The Parisian will be Las Vegas Sands' next resort in Macau. Image: Las Vegas Sands.

Macau continues to be a weak spot in the gambling market, but there are some signs that a turnaround is coming. Las Vegas Sands' (LVS -0.63%) reported fourth-quarter earnings on Thursday and a 16.2% decline in revenue to $2.86 billion and a 21.9% decrease in EBITDA to $1.05 billion show just how quickly the market is falling, but inside those numbers are some signs of a bottom.  

Macau's worst days may be behind us
If there's one chart that shows some progress in Macau, it's the one following. Las Vegas Sands' EBITDA was up quarter over quarter, driven by a great quarter at Venetian Macau.

Image: Las Vegas Sands earnings presentation.

This chart needs a little context, because Macau's gambling revenue was up only slightly sequentially, and much of the EBITDA increase was due to cost cutting, but progress is progress.  

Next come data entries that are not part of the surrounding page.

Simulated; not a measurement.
{"series": "Pairs of a vacancy of Ga with a defect on a site of N in wurtzite GaN, at the charge -3", "what_changes": "the partner", "about": "These values are gathered from the members' own records, and the series may have further members that aren't given here. A pair of members is compared in the methods that have both. The methods disagree on it if two put it in opposite orders, each by more than any stated margin, and it's otherwise too close to tell if one is within that margin. Signs are counted likewise. A percentage is null where the mean size is within the margin. Agreement between methods doesn't show that they're right.", "quantities": [{"quantity": "the relaxation volume with the Fermi level tied to the valence band's edge, in Å³", "methods_and_checks": ["Plane-wave PAW DFT, from supercells' stresses, with each method on its own lattice. Against measurements, and as a share of their mean size, HSE06 missed the volumes of 12 dopants in Si, Ge, GaAs and diamond by 20% on average, the pressure shifts of 16 levels in Si, Ge, GaAs and InP by 19%, and the traceless dipoles of 6 defects in Si and diamond by 26%, with every clear sign right. Most of those levels' shifts are largely the band's own. No other host was checked, and so no oxide or nitride."], "members": [{"member": "As on a site of N", "HSE06": 14.0, "DD-r²SCAN": 14.1, "r²SCAN": 13.6}, {"member": "P on a site of N", "HSE06": 12.3, "DD-r²SCAN": 12.4, "r²SCAN": 11.7}], "agreement": {"margin": 0.7, "all methods": {"on_each_member's_sign": {"agree": 2, "disagree": 0}, "on_each_pair's_order": {"agree": 1, "disagree": 0}}, "DD-r²SCAN against HSE06": {"on_each_member's_sign": {"agree": 2, "disagree": 0}, "on_each_pair's_order": {"agree": 1, "disagree": 0}, "mean_difference": 0.1, "mean_absolute_difference_as_percent_of_the_mean_size": 0.8, "mean_absolute_difference_in_changes_between_members_as_percent_of_their_mean_size": 0.0}, "r²SCAN against HSE06": {"on_each_member's_sign": {"agree": 2, "disagree": 0}, "on_each_pair's_order": {"agree": 1, "disagree": 0}, "mean_difference": -0.5, "mean_absolute_difference_as_percent_of_the_mean_size": 3.8, "mean_absolute_difference_in_changes_between_members_as_percent_of_their_mean_size": 11.8}}}]}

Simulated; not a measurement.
{"formula": "ZrNiPd", "space_group": "C2/m", "property": "orbital make-up of the electronic states", "method": {"name": "r²SCAN, with Löwdin's projections of the states", "program": "our DFT code", "known_error": "In our tests on 61 crystals, our DFT code and VASP agreed within 0.05 eV on a centre and 1 point on a share nine times in ten, but another choice of orbitals often changes a share by 10 to 60% of itself, and typically moves a centre by 0.1 eV, or by 0.3 for an early metal's d and 0.7 for a metal's p."}, "notes": ["Our DFT code projects the states on free atoms' orbitals, made orthogonal by Löwdin's method, and our own script averages over energy, so counts and shares are approximate.", "A shell's centre is the mean energy of the middle 80% of its filled states, over all its element's atoms, and its marks are the means around their 10% and 90% points. Its count includes its share of the bonds, so a formally empty shell has one too.", "Energies are from the Fermi level, and states are counted down to −12 eV, or −17 for Zr 4d. A shell may have gaps between its marks, so its centre is a mean and needn't be a level. Weight in a distant band can pull a mark far out, and the centre too.", "Densities of states are of both spins, and are converged to about 5%, except beside narrow peaks and in dips. Those at the Fermi level are averaged over about 0.1 eV, so beside a steep edge they take in its tail.", "The rest of the states lies in shells that aren't named, such as most elements' outer s, or in no orbital, as between the atoms. Most metals' empty p shells aren't projected on, so their neighbours' counts and shares take in part of that weight."], "values": {"filled_shells": {"Zr 4d": {"electrons_per_atom": 3.0, "centre_eV": -2.47, "lower_mark_eV": -4.5, "upper_mark_eV": -0.4}, "Ni 3d": {"electrons_per_atom": 8.8, "centre_eV": -1.62, "lower_mark_eV": -3.0, "upper_mark_eV": -0.7}, "Pd 4d": {"electrons_per_atom": 9.3, "centre_eV": -3.26, "lower_mark_eV": -4.5, "upper_mark_eV": -1.5}}, "states_at_the_fermi_level_per_eV_per_atom": 0.64, "mean_states_per_eV_per_atom_in_ranges_from_the_fermi_level": {"−1.5 to 0 eV": 1.49, "−0.3 to 0 eV": 0.71, "0 to 0.3 eV": 0.46, "0 to 1.5 eV": 0.45}, "shares_at_the_fermi_level_percent": {"Zr 4d": 41, "Ni 3d": 25, "Pd 4d": 8, "the rest": 26}, "states_at_the_fermi_level_per_eV_per_atom_of_its_element": {"Zr 4d": 0.79, "Ni 3d": 0.47, "Pd 4d": 0.15}}, "structure": {"cell": {"a": 9.066, "b": 3.332, "c": 6.75, "beta": 112.06}, "sites": [["Zr", "4i", 0.0025, 0, 0.2391], ["Ni", "4i", 0.3417, 0, 0.9463], ["Pd", "4i", 0.3278, 0, 0.3896]], "relaxed_in": "r²SCAN", "starting_structure": "a calculated one from the Alexandria database"}, "ground_state": {"method": "r²SCAN", "program": "our DFT code", "energy_above_hull_meV_per_atom": 77, "magnetic_order": "none"}, "notes_on_the_results": {"notes": ["Within 1.5 eV of the Fermi level the density of states, per eV and atom and averaged over about 0.1 eV, is highest (2.76) at −0.95 eV. Within 1.5 eV of the Fermi level it is lowest (0.28) at +1.10 eV."]}, "run_times": {"this_property": ["Our DFT code, r²SCAN single point with density of states (6 atoms, 726 k-points, 4,851-point k-mesh for the density of states): 28 s on 16 vCPUs (AMD EPYC)."]}}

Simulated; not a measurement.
{"formula": "HfNb2Al", "space_group": "P2_1/m", "property": "Bader charges", "method": {"name": "r²SCAN, with Bader's analysis of the density", "program": "our DFT code", "known_error": "In our tests on over 100 crystals, our DFT code's and VASP's mean charges of an element differed by 0.01 e in the median, and by about 0.3 e at most, in perchlorates, where our DFT code's match a calculation with all the electrons."}, "notes": ["Sites are numbered by element in the order of the structure's list, and are given only where an element's atoms differ by 0.05 e or more.", "A Bader charge is not an oxidation state: in a salt it's usually smaller, and in an alloy it also counts how the atoms share the space.", "Our own script averages the atoms' charges, and gives any maximum of the density on a bond between two like atoms of a non-metal or metalloid to those atoms.", "Electrons between the atoms, as in an electride, count as an atom's unless the density has a maximum there.", "The values leave out spin–orbit coupling."], "structure": {"cell": {"a": 3.413, "b": 4.34, "c": 10.241, "beta": 99.55}, "sites": [["Hf", "2e", 0.1953, 0.25, 0.3923], ["Nb", "2e", 0.5657, 0.25, 0.132], ["Nb", "2e", 0.9462, 0.25, 0.892], ["Al", "2e", 0.3387, 0.25, 0.6761]], "relaxed_in": "r²SCAN", "starting_structure": "a calculated one from the Alexandria database"}, "values": {"mean_charges_e": {"Hf": 1.04, "Nb": -0.02, "Al": -0.99}, "charges_of_unlike_sites_e": {"Nb1": 0.01, "Nb2": -0.06}, "mean_basin_volumes_Å3": {"Hf": 17.8, "Nb": 18.3, "Al": 20.3}}, "ground_state": {"method": "r²SCAN", "program": "our DFT code", "energy_above_hull_meV_per_atom": 55, "magnetic_order": "none"}, "notes_on_the_results": {"notes": ["The remaining notes are on the crystal's structure and ground state.", "The crystal's structure is within 0.1 Å of space group Cmcm."]}, "run_times": {"this_property": ["Our DFT code, r²SCAN single point with Bader charges (8 atoms, 576 k-points): 19 s on 16 vCPUs (AMD EPYC)."]}}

Breaking down resorts even further, you can see that Venetian Macau was the all-star of the quarter. Following is the EBITDA change year over year at the company's four Macau resorts, which can be compared to Macau's gambling revenue decline of 27.5% from a year ago.

 Resort

Q4 2014 EBITDA

Q4 2015 EBITDA

Change

Venetian Macau

$321.4 million

$297.3 million

(7.5%)

Sands Cotai Central

$160.9 million

$220.3 million

(27%)

Four Seasons Macau

$65.8 million

$92.7 million

(29%)

Sands Macau

$76.7 million

$51.3 million

(33.1%)

Source: Las Vegas Sands earnings report.

Some of Venetian Macau's success was a product of luck, and VIP play was down 20.8% from a year ago, while mass-market play was down 17.3%. But the resort's decline wasn't as bad as the Macau market as a whole, showing success in the company's mass-market and convention strategy.

These results should be noted by Wynn Resorts (WYNN -0.47%) and Melco Crown (MLCO 0.64%) investors. If Las Vegas Sands outperformed the market in Q4, someone had to underperform, and both companies could have lost market share.

Singapore struggles
Marina Bay Sands, Las Vegas Sands' resort in Singapore, had a little less impressive quarter. Revenue was down 28.3% from a year ago, and EBITDA dropped 27% to $160.9 million. What's shocking is that VIP volume dropped 50.8% from a year ago, showing just how deep the crisis is in Asia's high-end gambling market.

While Macau shows signs of a turnaround, Marina Bay Sands' struggles are only getting worse. This is a property that once generated $1.7 billion in EBITDA in a single year, so Las Vegas Sands needs to see improved performance in Singapore to show any real growth.

Las Vegas shines
It's crazy to think that Las Vegas is now a strength in the gambling industry, but that's the case for operators such as Las Vegas Sands and Wynn Resorts. In the fourth quarter, net revenues jumped 10.3% to $400.1 million, and EBITDA rose 24.9% to $97.4 million.

Most encouraging is that occupancy was 92.1% for hotel rooms and average daily rate, increased 7.7% to $239. Las Vegas is in a strong position, and that doesn't show any signs of slowing down.

Competition is coming
Fourth-quarter results for Las Vegas Sands were decent, but there are a few concerns for 2016. Melco Crown recently opened Studio City in the Cotai region of Macau, and that could siphon off some demand as the year goes on. But the bigger competition may come this summer, when Wynn Resorts will open Wynn Palace. This is Wynn's first move to Cotai, and the $4 billion resort could draw even more customers away from Las Vegas Sands.

This increased competition is why it's so important for Macau to begin growing again. Growth will allow for new resorts without cannibalizing old ones. But China faces an uncertain future, so growth isn't guaranteed, making for another uncertain year for gambling stocks.